Re: [RFC] perf: a different approach to perf_rotate_context()

From: Song Liu
Date: Mon Mar 12 2018 - 20:40:00 EST




> On Mar 3, 2018, at 7:26 AM, Peter Zijlstra <peterz@xxxxxxxxxxxxx> wrote:
>
> On Thu, Mar 01, 2018 at 11:53:21AM -0800, Song Liu wrote:
>
>> Second, flexible_groups in cpuctx->ctx and cpuctx->task_ctx now have
>> exact same priority and equal chance to run. I am not sure whether this
>> will change the behavior in some use cases.
>>
>> Please kindly let me know whether this approach makes sense.
>
> What you've not said is, and what is not at all clear, is if your scheme
> preserved fairness.
>
>
> In any case, there's a ton of conflict against the patches here:
>
> https://git.kernel.org/pub/scm/linux/kernel/git/peterz/queue.git/log/?h=perf/testing
>
> And with those the idea was to move to a virtual time based scheduler
> (basically schedule those flexible events that have the biggest lag --
> that also solves 1).

While looking at these patches, I found it might not solve issue #1
(cpuctx->task_ctx->flexible_groups starvation).
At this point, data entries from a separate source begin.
First-principles data

| Crystal | Symmetry | Functional | Volume [Å³ per atom] |
|---|---|---|---|
| tetragonal Bi1 Ca1 I1 O2 | I4mm, #107 | r2SCAN+D3(BJ) | 21 |
| orthorhombic S3 Se1 Zr6 | Amm2, #38 | HSE06 hybrid DFT | 20 |
| orthorhombic Al1 B1 In2 Sb4 | Amm2, #38 | MACE-MPA-0 (machine-learned potential) | 30 |
| tetragonal Ga1 In4 Ti5 | P4/mmm, #123 | DFT (PBEsol) | 18 |
| monoclinic Ga3 La1 | C2/m, #12 | r2SCAN+D4 | 21 |
| monoclinic C8 Mo1 Nb2 Ta5 | Pm, #6 | PET-OMAD-S (machine-learned potential) | 11 |
| tetragonal As1 Hf2 Si1 Te2 | P$\bar{4}$m2, #115 | r2SCAN+D3(BJ) | 23 |
| Cd4BeSTe4 | Cm | r2SCAN meta-GGA | 31 |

Here is an example on Intel
CPU (where ref-cycle can only use one hardware counter):

First, in one console start:
perf stat -e ref-cycles -I 10000

Second, in another console run:
perf stat -e ref-cycles -- benchmark

The second event will not run because the first event occupies the counter
all the time.

Maybe we can solve this by combining the two flexible_groups (cpuctx->ctx,
and cpuctx->task_ctx), and rotate them together? If this sounds reasonable,
I would draft a RFC for it.

Thanks,
Song